A scientist's life is full of surprises. Sometimes there are surprise assignments, sometimes there are surprise findings. Sometimes there are surprise parties! (Just kidding, scientists have no friends.) This time we have a surprise dessert! It looks like a cookie! It tastes like a brownie!

This is a rotated picture of cookies.
How did this happen? The plan was to make chocolate cookies. This scientist scoured the web for a recipe that looked good. The perfect recipe appeared to be a recipe for chocolate cookies with some hazelnut paste in between (hello Nutella, I love you!). This scientist decided to just make the cookies.
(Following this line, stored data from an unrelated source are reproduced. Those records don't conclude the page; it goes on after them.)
Relaxed structures from a DFT study of interstitial Ag in Si2ON2 (Cmc21)

They can include metastable forms and reference structures, such as a clean host or a free molecule. Learned potentials proposed many of the starting structures, and made any amorphous part.

A periodic cell (AgN64O32Si64, charge -1), relaxed in r2SCAN:
161
Lattice="-8.8846 0 9.712 8.8846 0 9.712 -8.8846 11.0019 0" pbc="T T T"
N -6.383 7.564 0.755
Si -2.862 1.948 2.438
Si -6.013 7.421 2.428
Si -7.306 10.172 2.425
O -8.885 9.857 2.646
O -4.446 7.106 2.663
N -1.95 0.678 3.178
N 1.95 0.679 3.178
N -2.509 3.442 3.2
N -6.943 6.185 3.187
N -6.393 8.93 3.185
Si -1.526 6.324 4.829
Si -1.575 0.838 4.851
Si 1.575 0.838 4.851
Si -6.015 3.582 4.862
Si -2.868 3.596 4.86
Si -7.312 6.329 4.861
Si -11.756 9.08 4.856
Si -6.013 9.081 4.856
O 0 1.147 5.094
O -4.448 3.899 5.127
O -8.885 6.657 5.103
O -4.442 9.407 5.097
N -6.39 2.069 5.612
N -2.495 2.074 5.614
N 2.494 2.075 5.615
N -6.948 4.819 5.618
N -1.964 4.84 5.628
N -6.388 7.572 5.612
N -2.509 7.557 5.595
N -10.83 10.325 5.604
N -6.939 10.326 5.605
Si -6.002 1.934 7.282
Si -2.858 1.931 7.284
Si 2.857 1.931 7.284
Si -7.313 4.679 7.296
Si -1.573 4.684 7.28
Si 1.572 4.685 7.281
Si -11.75 7.425 7.287
Si -6.02 7.425 7.287
Si -2.871 7.413 7.263
Si -10.458 10.178 7.277
Si -7.312 10.179 7.277
Si -1.579 10.161 7.266
O -4.432 1.609 7.53
O 4.431 1.609 7.53
O -8.885 4.339 7.537
O 0 4.367 7.536
O -4.446 7.1 7.527
O -8.885 9.85 7.518
N -6.908 0.667 8.019
N -1.939 0.683 8.037
N 1.938 0.684 8.037
N -6.382 3.437 8.048
N -2.482 3.432 8.043
N 2.482 3.433 8.043
N -10.818 6.193 8.041
N -6.953 6.193 8.041
N -1.95 6.186 8.046
N 1.949 6.186 8.047
N -11.382 8.941 8.032
N -6.387 8.941 8.032
N -2.497 8.923 8.03
Si -7.263 0.787 9.683
Si -1.57 0.83 9.71
Si 1.57 0.83 9.71
Si 7.262 0.787 9.683
Si -11.766 3.614 9.73
Si -6.004 3.615 9.73
Si -2.851 3.574 9.712
Si 2.85 3.575 9.712
Si -10.471 6.323 9.734
Si -7.299 6.323 9.734
Si -1.572 6.328 9.713
Si 1.571 6.328 9.713
Si -14.887 9.061 9.7
Si -11.746 9.084 9.709
Si -6.023 9.085 9.709
Si -2.883 9.06 9.7
O -8.885 1.037 9.861
O -13.322 9.409 9.942
O -4.447 9.409 9.942
O 0 1.159 9.953
O -4.42 3.879 9.953
O 4.42 3.879 9.954
O -8.885 6.617 9.97
O 0 6.663 9.959
N -6.39 2.063 10.453
N -2.486 2.068 10.471
N 2.486 2.069 10.471
N 6.389 2.063 10.453
N -1.932 4.817 10.473
N 1.931 4.817 10.473
N -10.92 4.874 10.505
Relaxed structures: Fm-3m CaF2(111) on R-3m Ba3As2O8(0001)

7 cells of CaF2(111) on 3 of Ba3As2O8(0001), with [12-3] along [10-10]; the film is strained by −1.9% and −1.9% in the plane and +2.1% along its normal. The learned potential PET-MAD placed the film on the substrate, for up to three pairs of terminations. DFT then relaxed up to 6 Å on each side of the interface, with the rest of the substrate held and the rest of the film rigid, and the same atoms of each slab alone.

The interface (18 As, 27 Ba, 42 Ca, 84 F and 72 O atoms), relaxed in r2SCAN+rVV10:
243
Lattice="0 9.9625 0 -8.6278 -4.9813 0 0 0 53.76" pbc="T T F"
Ba -5.747 -0.002 7.093
Ba -8.623 4.979 7.093
Ba -2.872 4.979 7.093
O -7.117 -2.513 7.531
O -2.89 0.076 7.521
O -7.248 2.444 7.528
O -1.496 2.444 7.528
O -4.241 2.469 7.531
O -5.766 5.057 7.521
O -0.015 5.057 7.521
O -4.372 7.425 7.528
O -1.365 7.45 7.531
As -2.875 1.66 8.121
As -5.751 6.641 8.121
As 0.001 6.641 8.121
O -5.752 -0.003 9.549
O -2.876 4.978 9.549
O 0 9.959 9.549
Ba -8.626 -1.656 9.607
Ba -2.874 -1.656 9.607
Ba -5.75 3.325 9.607
O -2.876 1.651 9.817
O -5.752 6.632 9.817
O 0 6.632 9.817
As -5.752 0 11.242
As 0 0 11.242
As -2.876 4.981 11.242
O -7.14 -0.802 11.798
O -4.364 -0.801 11.798
O -1.388 -0.801 11.798
O -5.752 1.603 11.798
O 0 1.603 11.798
O -7.24 4.18 11.798
O -4.264 4.18 11.798
O -1.488 4.18 11.798
O -2.876 6.584 11.798
Ba -5.752 -3.321 12.366
Ba -2.876 1.66 12.366
Ba 0 6.642 12.366
Ba -2.876 -1.66 14.013
Ba -5.752 3.321 14.013
Ba 0 3.321 14.013
O -7.24 -4.18 14.581
O -5.752 -1.603 14.581
O -7.14 0.801 14.581
O -4.364 0.802 14.581
O -1.388 0.801 14.581
O -2.876 3.378 14.581
O -4.264 5.783 14.581
O -1.488 5.783 14.581
O 0 8.36 14.581
As -5.752 0 15.161
As 0 0 15.161
As -2.876 4.981 15.161
O -2.876 -1.66 16.592
O -5.752 3.321 16.592
O 0 3.321 16.592
Ba -5.752 -3.321 16.723
Ba -2.876 1.66 16.723
Ba 0 6.642 16.723
O -5.752 0 16.855
O 0 0 16.855
O -2.876 4.981 16.855
As -2.876 -1.66 18.286
As -5.752 3.321 18.286
As 0 3.321 18.286
O -7.24 -2.462 18.866
O -4.264 -2.462 18.866
O -2.876 -0.057 18.866
O -7.14 2.519 18.866
O -4.364 2.519 18.866
O -1.388 2.519 18.866
O -5.752 4.924 18.866
O 0 4.924 18.866
O -1.488 7.501 18.866
Ba -5.752 0 19.434
Ba 0 0 19.434
Ba -2.876 4.981 19.434
Ba -5.752 -3.321 21.081
Ba -2.876 1.66 21.081
Ba 0 6.642 21.081
O -7.241 -0.858 21.631
O -5.759 1.715 21.635
O -7.141 4.121 21.629
O -4.367 4.118 21.634
O -1.383 4.122 21.633
O -2.874 6.709 21.635
O -8.623 -3.268 21.656
O -4.263 -0.863 21.656
O -1.486 9.1 21.668
As -8.625 -1.661 22.188
As -2.876 -1.66 22.215
As -5.756 3.318 22.18
O -2.841 1.558 23.633
O -5.813 -3.338 23.681
O -0.003 6.772 23.726
Ba -5.754 -0.015 23.846
Ba -2.872 5.024 23.824
O -8.622 -1.622 23.874
O -5.759 3.318 23.867
Ba -8.61 4.944 23.863
O -2.896 8.265 23.905
As -2.852 1.641 25.32
As -5.76 6.628 25.374
As -0.01 6.659 25.419
O -2.874 3.248 25.843
O -4.222 0.86 25.941
O -4.384 5.817 25.933
O -5.73 -1.748 25.968
O -7.271 0.838 25.966
O -1.472 0.901 25.964
O -7.114 5.842 26.027
O -1.4 5.851 25.952
O -0.001 8.207 26.127
Ba -5.693 3.291 26.312
Ba -0.025 3.336 26.325
Ba -2.898 -1.666 26.388
F -7.881 -2.409 28.885
F -1.779 -0.446 28.923
F -6.474 3.847 28.879
F -4.045 6.867 28.915
F -2.893 3.17 29.025
F -0.407 5.998 28.984
F -5.321 0.377 29.122
Ca -6.163 6.073 29.602
Ca -0.013 8.163 29.629
Ca -2.466 5.329 29.744
Ca -7.383 -0.313 29.833
Ca -1.267 1.73 29.773
Ca -3.743 -1.065 29.937
Ca -4.893 2.471 29.915
F -8.196 -4.65 30.459
F -5.805 -1.838 30.606
F -7.008 1.835 30.622
F -0.825 3.884 30.609
F -4.549 4.683 30.566
F -2.039 7.459 30.617
F -3.255 1.051 30.694
F -1.208 1.748 32.144
F -2.476 5.323 32.138
F -6.19 6.035 32.137
F -0.007 8.204 32.139
F -3.724 -1.085 32.211
F -7.392 -0.345 32.161
F -4.923 2.5 32.194
Ca -8.21 -4.641 32.946
Ca -5.781 -1.804 32.989
Ca -3.277 1.062 33.022
Ca -7.004 1.794 32.982
Ca -0.83 3.903 32.96
Ca -4.531 4.647 32.964
Ca -2.042 7.458 32.968
F -7.821 -2.497 33.79
F -1.643 -0.365 33.794
F -5.354 0.355 33.79
F -2.874 3.201 33.786
F -6.575 3.913 33.794
F -0.417 6.039 33.784
F -4.114 6.753 33.79
F -8.222 -4.631 35.351
F -5.757 -1.784 35.351
F -3.292 1.062 35.351
F -6.989 1.774 35.351
F -0.827 3.909 35.351
F -4.524 4.62 35.351
F -2.059 7.467 35.351
Ca -7.811 -2.496 36.166
Ca -1.648 -0.361 36.166
Ca -5.346 0.35 36.166
Ca -2.88 3.197 36.166
Ca -6.578 3.908 36.166
Ca -0.415 6.043 36.166
Ca -4.113 6.755 36.166
F -3.703 -1.073 36.982
F -7.4 -0.361 36.982
F -1.237 1.774 36.982
F -4.935 2.485 36.982
F -2.47 5.332 36.982
F -6.168 6.043 36.982
F -0.005 8.178 36.982
F -7.811 -2.496 38.548
F -1.649 -0.361 38.548
F -5.346 0.35 38.548
F -2.881 3.197 38.548
F -6.579 3.909 38.548
F -0.416 6.043 38.548
F -4.114 6.755 38.548
Ca -3.702 -1.073 39.364
Ca -7.4 -0.361 39.364
Ca -1.237 1.774 39.364
Ca -4.935 2.485 39.364
Ca -2.47 5.332 39.364
Ca -6.167 6.043 39.364
Ca -0.004 8.178 39.364
F -8.222 -4.631 40.179
F -5.757 -1.784 40.179
F -3.292 1.062 40.179
F -6.989 1.774 40.179
F -0.827 3.909 40.179
F -4.524 4.62 40.179
F -2.059 7.467 40.179
F -3.703 -1.073 41.745
F -7.4 -0.362 41.745
F -1.237 1.773 41.745
F -4.935 2.485 41.745
F -2.47 5.331 41.745
F -6.168 6.043 41.745
F -0.005 8.177 41.745
Ca -8.224 -4.631 42.567
Ca -5.759 -1.784 42.567
Ca -3.293 1.062 42.567
Ca -6.991 1.774 42.567
Ca -0.828 3.909 42.567
Ca -4.526 4.62 42.567
Ca -2.061 7.467 42.567
F -7.81 -2.495 43.38
F -1.647 -0.36 43.38
F -5.345 0.352 43.38
F -2.88 3.198 43.38
F -6.577 3.91 43.38
F -0.415 6.045 43.38
F -4.112 6.756 43.38
F -8.22 -4.63 44.923
F -5.754 -1.783 44.923
F -3.289 1.063 44.923
F -6.987 1.775 44.923
F -0.824 3.91 44.923
F -4.522 4.621 44.923
F -2.057 7.468 44.923
Ca -7.809 -2.496 45.746
Ca -1.646 -0.361 45.746
Ca -5.344 0.35 45.746
Ca -2.879 3.197 45.746
Ca -6.576 3.908 45.746
Ca -0.414 6.043 45.746
Ca -4.111 6.755 45.746
F -3.7 -1.069 46.59
F -7.397 -0.357 46.59
F -1.235 1.777 46.59
F -4.932 2.489 46.59
F -2.467 5.335 46.59
F -6.165 6.047 46.59
F -0.002 8.182 46.59

The strained slab of Fm-3m CaF2(111) alone (42 Ca and 84 F atoms), relaxed in r2SCAN+rVV10:
126
Lattice="0 9.9625 0 -8.6278 -4.9813 0 0 0 30.72" pbc="T T F"
F -7.805 -2.498 6.56
F -1.643 -0.363 6.56
F -5.34 0.348 6.56
F -2.875 3.195 6.56
F -6.573 3.906 6.56
F -0.41 6.041 6.559
F -4.107 6.753 6.56
Ca -3.697 -1.075 7.393
Ca -7.395 -0.363 7.393
Ca -1.232 1.772 7.393
Ca -4.93 2.483 7.393
Ca -2.465 5.33 7.392
Ca -6.162 6.041 7.392
Ca 0 8.176 7.392
F -8.216 -4.633 8.211
F -5.752 -1.787 8.211
F -3.286 1.06 8.211
F -6.984 1.772 8.211
F -0.821 3.906 8.211
F -4.519 4.618 8.211
F -2.054 7.464 8.211
F -3.699 -1.075 9.754
F -7.396 -0.363 9.754
F -1.233 1.772 9.754
F -4.931 2.483 9.754
F -2.466 5.33 9.754
F -6.164 6.041 9.754
F -0.001 8.176 9.754
Ca -8.218 -4.633 10.572
Ca -5.753 -1.786 10.572
Ca -3.288 1.06 10.572
Ca -6.986 1.772 10.572
Ca -0.823 3.907 10.572
Ca -4.521 4.618 10.572
Ca -2.056 7.465 10.572
F -7.808 -2.498 11.386
F -1.645 -0.363 11.385
F -5.343 0.349 11.385
F -2.877 3.195 11.385
F -6.575 3.907 11.385
F -0.412 6.042 11.385
F -4.11 6.753 11.385
F -8.221 -4.632 12.947
F -5.755 -1.786 12.947
F -3.29 1.06 12.947
F -6.988 1.772 12.947
F -0.825 3.907 12.947
F -4.523 4.619 12.947
F -2.058 7.465 12.947
Ca -7.809 -2.498 13.762
Ca -1.646 -0.363 13.762
Ca -5.344 0.349 13.762
Ca -2.879 3.195 13.762
Ca -6.577 3.907 13.762
Ca -0.414 6.042 13.762
Ca -4.112 6.753 13.762
F -3.701 -1.074 14.577
F -7.399 -0.363 14.577
F -1.236 1.772 14.577
F -4.934 2.484 14.577
F -2.469 5.33 14.577
F -6.166 6.042 14.577
F -0.003 8.177 14.577
F -7.81 -2.498 16.144
F -1.647 -0.363 16.144
F -5.345 0.349 16.144
F -2.88 3.195 16.144
F -6.577 3.907 16.144
F -0.414 6.042 16.144
F -4.112 6.753 16.144
Ca -3.701 -1.075 16.959
Ca -7.398 -0.363 16.959
Ca -1.236 1.772 16.959
Ca -4.933 2.484 16.959
Ca -2.468 5.33 16.959
Ca -6.166 6.042 16.959
Ca -0.003 8.176 16.959
F -8.22 -4.632 17.775
F -5.755 -1.786 17.775
F -3.29 1.06 17.775
F -6.988 1.772 17.775
F -0.825 3.907 17.775
F -4.523 4.619 17.775
F -2.058 7.465 17.775
F -3.701 -1.075 19.341
F -7.399 -0.364 19.341
F -1.236 1.771 19.341
F -4.934 2.483 19.341
F -2.469 5.329 19.341
F -6.166 6.041 19.341
F -0.003 8.176 19.341
Ca -8.222 -4.632 20.163
Ca -5.757 -1.786 20.163
Ca -3.292 1.061 20.163
Ca -6.99 1.772 20.163
Ca -0.827 3.907 20.163
Ca -4.525 4.619 20.163
Ca -2.059 7.465 20.163
F -7.809 -2.497 20.976
F -1.646 -0.362 20.976
F -5.343 0.35 20.976
F -2.878 3.196 20.976
F -6.576 3.908 20.976
F -0.413 6.043 20.976
F -4.111 6.755 20.976
F -8.218 -4.631 22.519
F -5.753 -1.785 22.519
F -3.288 1.062 22.519
F -6.986 1.773 22.519
F -0.823 3.908 22.519
F -4.52 4.62 22.519
F -2.055 7.466 22.519
Ca -7.807 -2.498 23.342
Ca -1.645 -0.363 23.342
Ca -5.342 0.348 23.342
Ca -2.877 3.195 23.342
Ca -6.575 3.906 23.342
Ca -0.412 6.041 23.342
Ca -4.11 6.753 23.342
F -3.698 -1.071 24.186
F -7.396 -0.359 24.186
F -1.233 1.776 24.186
F -4.931 2.487 24.186
F -2.466 5.334 24.186
F -6.163 6.045 24.186
F -0.001 8.18 24.186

Here is the lazily translated recipe, with blurry pictures and comments!!:


Ingredients
• 120 g dark chocolate
• 120 g butter
• 300 g sugar (only used 200, was sweet enough!)
• 3 eggs, beaten (oh, I guess I forgot to beat the eggs...)
• 120 g flour
• 1 ½ teaspoon baking powder
• 120 g cocoa powder (that also seemed a bit much, so I guesstimated it)
• 120 g milk chocolate, cut into bits (used some more dark chocolate, milk is for losers)
Filling
• 150 g hazelnut paste

What to do:
  • Preheat the oven to 170 º C. (You can do this later, the mixture has to be in the fridge for an hour, so it seems silly to preheat the oven now.) Melt the dark chocolate with the butter over boiling water, or au bain-marie, as the French call it. (Melted chocolate and butter is DELICIOUS!) Let it cool down. 
  • First add the sugar and the eggs. Then mix flour, baking powder and cocoa powder and stir.
  • Add the chocolate to milk. Let the dough about 1 hour tightly in the refrigerator. (Perfect, Google translate! This is what you're supposed to do: Add the milk chocolate chunks. Let the dough get firm in the fridge for an hour.)
The mixture in the fridge. The fridge is a blurry place.
  • Take a teaspoon (OH, a TEAspoon, that's why my cookies were giant...) of the dough and make it into a ball, put this on a baking sheet lined with some baking paper (probably some fancy names for this). Repeat with the remaining dough. Gently place the balls 5 cm apart and put them in the oven for 12-15 minutes.
Cookies in the oven.
  • Remove the cookies from the oven and let them cool. Spoon some hazelnut paste on one half of the cookie and place another cookie on top. Serve the cookies with coffee or vanilla ice cream. (I didn't do any of this, besides taking them out of the oven. They went in my face right away, plain and simple.)
Cookies out of the oven.
They ended up pretty tasty. But they are soft on the inside, so they aren't really cookies. That is what this scientist concludes.